The DBMS is responsible for figuring out how to store the data and return it to you in a speedy and consistent fashion. It always amazes me how many people to try out think the database, generally in advance of detecting any performance problem.
The data structures used inside a database engine is far more complex than you are giving it credit for! Yes, there are issues of fragmentation and issues where updating a varchar with a large value can cause a performance hit, however its difficult to explain /understand what the implications of those issues are without a fuller understanding of the datastructures involved.
For MS Sql server you might want to start with understanding pages - the fundamental unit of storage (see http://msdn.microsoft.com/en-us/library/ms190969.aspx)
In terms of the performance implications of fixes vs variable storage types on performance there are a number of points to consider:
Using variable length columns can improve performance as it allows more rows to fit on a single page, meaning fewer reads
Using variable length columns requires special offset values, and the maintenance of these values requires a slight overhead, however this extra overhead is generally neglible.
Another potential cost is the cost of increasing the size of a column when the page containing that row is nearly full
As you can see, the situation is rather complex - generally speaking however you can trust the database engine to be pretty good at dealing with variable data types and they should be the data type of choice when there may be a significant variance of the length of data held in a column.
At this point I'm also going to recommend the excellent book "Microsoft Sql Server 2008 Internals" for some more insight into how complex things like this really get!
The answer will depend on the specific DBMS. For Oracle, it is certainly possible to end up with fragmentation in the form of "chained rows", and that incurs a performance penalty.

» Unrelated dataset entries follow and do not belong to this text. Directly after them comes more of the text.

Relaxed surfaces of IrCo3B4 (Pm)

Miller indices refer to the conventional cell with roughly a = 4.0 Å, b = 3.1 Å, c = 5.4 Å, beta = 90.5°. A slab's termination, or an adsorbate's site, needn't be the most stable one. Unless it was free, the lattice is the bulk crystal's, which may come from another functional.

A (012) slab (32 B, 24 Co and 8 Ir atoms), relaxed in r2SCAN with the first 32 atoms held:
64
Lattice="3.9448 0 0 -0.2495 16.4757 0 0 0 21.2826" pbc="T T F"
B 1.075 1.138 6.089
B 1.971 5.35 6.051
Co 1.009 7.289 6.13
B 0.95 9.376 6.089
B 1.846 13.587 6.051
Co 0.884 15.527 6.13
Co 1.997 3.005 6.247
Co 1.872 11.243 6.247
B 2.93 6.783 6.533
B 2.806 15.02 6.533
Co 3.043 0.696 6.605
B 0.041 2.551 6.56
Ir 0.038 4.773 6.56
Co 2.918 8.934 6.605
B -0.083 10.789 6.56
Ir -0.086 13.011 6.56
B 1.96 7.728 7.942
B 1.835 15.966 7.942
B 1.08 3.526 8.04
B 0.956 11.764 8.04
Co 1.071 1.402 8.116
Co 0.947 9.64 8.116
Co 2.001 5.445 8.205
Co 1.876 13.683 8.205
Co 3.036 3.067 8.58
Ir 0.027 7.167 8.603
Co 2.911 11.305 8.58
Ir -0.098 15.405 8.603
B 3.004 0.9 8.707
B 2.879 9.137 8.707
B 0.058 4.933 8.808
B -0.067 13.171 8.808
B 2.079 1.87 9.996
B 1.954 10.108 9.996
B 1.081 5.915 10.09
B 0.956 14.153 10.09
Co 1.086 3.773 10.15
Co 1.998 7.847 10.248
Co 0.961 12.011 10.15
Co 1.873 16.085 10.248
Co 3.038 5.443 10.596
Co 2.913 13.681 10.596
Ir 0.139 1.311 10.663
Ir 0.015 9.549 10.663
B 2.996 3.304 10.756
B 2.871 11.542 10.756
B 0.065 7.337 10.854
B -0.059 15.575 10.854
B 2.017 4.314 12.121
B 1.892 12.551 12.121
Co 1.058 6.166 12.179
Co 0.933 14.404 12.179
B 1.167 0.045 12.318
B 1.042 8.283 12.318
Co 2.098 1.918 12.377
Co 1.973 10.155 12.377
Ir 0.064 3.705 12.562
Co 3.029 7.786 12.597
Ir -0.061 11.942 12.562
Co 2.904 16.024 12.597
B 3.064 5.687 12.678
B 2.939 13.924 12.678
B 0.127 1.482 12.844
B 0.003 9.72 12.844

A (012) slab (32 B, 24 Co and 8 Ir atoms), relaxed in r2SCAN with the first 32 atoms held:
64
Lattice="3.9448 0 0 -0.2495 16.4757 0 0 0 21.2826" pbc="T T F"
B 0.133 1.489 5.959
B 0.008 9.726 5.959
B 3.065 5.693 6.103
B 2.94 13.931 6.103
Ir 0.063 3.71 6.225
Co 3.031 7.797 6.2
Ir -0.061 11.947 6.225
Co 2.906 16.034 6.2
Co 2.104 1.927 6.432
Co 1.979 10.165 6.432
B 1.168 0.055 6.491
B 1.043 8.292 6.491
Co 1.059 6.174 6.605
Co 0.935 14.412 6.605
B 2.018 4.316 6.665
B 1.893 12.554 6.665
B 0.058 7.325 7.942
B -0.067 15.563 7.942
B 3.004 3.292 8.043
B 2.879 11.53 8.043
Ir 0.151 1.321 8.148
Ir 0.027 9.559 8.148
Co 3.036 5.46 8.17
Co 2.911 13.697 8.17
Co 2.001 7.837 8.545
Co 1.876 16.075 8.545
Co 1.071 3.794 8.634
Co 0.947 12.032 8.634
B 1.08 5.918 8.71
B 0.956 14.156 8.71
B 2.085 1.882 8.808
B 1.96 10.12 8.808
B 0.045 4.942 10.023
B -0.08 13.18 10.023
B 3.01 0.908 10.093
B 2.885 9.146 10.093
Co 3.045 3.071 10.212
Ir 0.023 7.174 10.189
Co 2.92 11.309 10.212
Ir -0.102 15.412 10.189
Co 1.998 5.44 10.563
Co 1.873 13.678 10.563
Co 1.099 1.458 10.664
B 1.072 3.531 10.748
Co 0.974 9.696 10.664
B 0.947 11.769 10.748
B 1.967 7.695 10.862
B 1.842 15.932 10.862
Co 3.052 0.709 12.171
B 0.048 2.566 12.233
Ir 0.042 4.789 12.241
Co 2.928 8.947 12.171
B -0.077 10.804 12.233
Ir -0.083 13.027 12.241
B 2.937 6.794 12.268
B 2.812 15.032 12.268
Co 2.004 3.019 12.547
Co 1.879 11.257 12.547
B 1.084 1.152 12.692
B 1.975 5.363 12.743
Co 1.013 7.307 12.666
B 0.96 9.39 12.692
B 1.85 13.601 12.743
Co 0.888 15.545 12.666

A (012) slab with H2O added as an adsorbate (64 B, 48 Co, 2 H, 16 Ir and 1 O atoms), relaxed in r2SCAN with the first 64 atoms held:
131
Lattice="7.8895 0 0 -0.2495 16.4757 0 0 0 21.2826" pbc="T T F"
B 0.133 1.489 5.959
B 4.078 1.489 5.959
B 0.008 9.726 5.959
B 3.953 9.726 5.959
B 3.065 5.693 6.103
B 7.01 5.693 6.103
B 2.94 13.931 6.103
B 6.885 13.931 6.103
Ir 0.063 3.71 6.225
Ir 4.008 3.71 6.225
Co 3.031 7.797 6.2
Co 6.976 7.797 6.2
Ir -0.061 11.947 6.225
Ir 3.883 11.947 6.225
Co 2.906 16.034 6.2
Co 6.851 16.034 6.2
Co 2.104 1.927 6.432
Co 6.049 1.927 6.432
Co 1.979 10.165 6.432
Co 5.924 10.165 6.432
B 1.168 0.055 6.491
B 5.112 0.055 6.491
B 1.043 8.292 6.491
B 4.988 8.292 6.491
Co 1.059 6.174 6.605
Co 5.004 6.174 6.605
Co 0.935 14.412 6.605
Co 4.879 14.412 6.605
B 2.018 4.316 6.665
B 5.963 4.316 6.665
B 1.893 12.554 6.665
B 5.838 12.554 6.665
B 0.058 7.325 7.942
B 4.003 7.325 7.942
B -0.067 15.563 7.942
B 3.878 15.563 7.942
B 3.004 3.292 8.043
B 6.949 3.292 8.043
B 2.879 11.53 8.043
B 6.824 11.53 8.043
Ir 0.151 1.321 8.148
Ir 4.096 1.321 8.148
Ir 0.027 9.559 8.148
Ir 3.971 9.559 8.148
Co 3.036 5.46 8.17
Co 6.981 5.46 8.17
Co 2.911 13.697 8.17
Co 6.856 13.697 8.17
Co 2.001 7.837 8.545
Co 5.946 7.837 8.545
Co 1.876 16.075 8.545
Co 5.821 16.075 8.545
Co 1.071 3.794 8.634
Co 5.016 3.794 8.634
Co 0.947 12.032 8.634
Co 4.892 12.032 8.634
B 1.08 5.918 8.71
B 5.025 5.918 8.71
B 0.956 14.156 8.71
B 4.9 14.156 8.71
B 2.085 1.882 8.808
B 6.03 1.882 8.808
B 1.96 10.12 8.808
B 5.905 10.12 8.808
B 0.047 4.943 10.02
B 3.99 4.943 10.017
B -0.078 13.181 10.023
B 3.865 13.181 10.021
B 3.01 0.907 10.093
B 6.956 0.906 10.092
B 2.886 9.148 10.086
B 6.827 9.145 10.094
Co 3.045 3.069 10.21
Co 6.992 3.068 10.212
Ir 0.016 7.175 10.189
Ir 3.977 7.178 10.216
Co 2.921 11.313 10.211
Co 6.866 11.312 10.207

However, you can mitigate against that by pre-allocating some empty space in the table blocks to allow for some expansion due to updates. However, CHAR columns will typically make the table much bigger, which has its own impact on performance. CHAR also has other issues such as blank-padded comparisons which mean that, in Oracle, use of the CHAR datatype is almost never a good idea.
Your question is too general because different database engines will have different behavior. If you really need to know this, I suggest that you set up a benchmark to write a large number of records and time it. You would want enough records to take at least an hour to write.
As you suggested, it would be interesting to see what happens if you write insert all the records with an empty string ("") and then update them to have 100 characters that are reasonably random, not just 100 Xs.
If you try this with SQLITE and see no significant difference, then I think it unlikely that the larger database servers, with all the analysis and tuning that goes on, would be worse than SQLITE.
This is going to be completely database specific.
I do know that in Oracle, the database will reserve a certain percentage of each block for future updates (The PCTFREE parameter). For example, if PCTFREE is set to 25%, then a block will only be used for new data until it is 75% full. By doing that, room is left for rows to grow. If the row grows such that the 25% reserved space is completely used up, then you do end up with chained rows and a performance penalty. If you find that a table has a large number of chained rows, you can tune the PCTFREE for that table. If you have a table which will never have any updates at all, a PCTFREE of zero would make sense
In SQL Server varchar (except varchar(MAX)) is generally stored together with the rest of the row's data (on the same page if the row's data is < 8KB and on the same extent if it is < 64KB. Only the large data types such as TEXT, NTEXT, IMAGE, VARHCAR(MAX), NVARHCAR(MAX), XML and VARBINARY(MAX) are stored seperately.